### EXERCISE
Set down the material in full. Keep every line exactly as it is.

### INFORMATION PROVIDED

BiF$_4$Na in R$\bar{3}$m was studied in LDA, where its cell volume per atom equals 14 Å³ per atom.

TeZn in P6$_4$22 was studied in r2SCAN, where its cell volume per atom equals 26 Å³ per atom. As measured, TeZn (F-43m) has a volume of 28.22 Å³/atom (diffraction).

Within PET-MAD-S 1.6 (machine-learned potential), Ge$_4$Si$_3$Sn$_3$ in Cm ((100) plane strained biaxially by +1.6%) is found to have a cell volume per atom of 26 Å³ per atom.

### THE COMPLETED TASK
BiF$_4$Na in R$\bar{3}$m was studied in LDA, where its cell volume per atom equals 14 Å³ per atom.

TeZn in P6$_4$22 was studied in r2SCAN, where its cell volume per atom equals 26 Å³ per atom. As measured, TeZn (F-43m) has a volume of 28.22 Å³/atom (diffraction).

Within PET-MAD-S 1.6 (machine-learned potential), Ge$_4$Si$_3$Sn$_3$ in Cm ((100) plane strained biaxially by +1.6%) is found to have a cell volume per atom of 26 Å³ per atom.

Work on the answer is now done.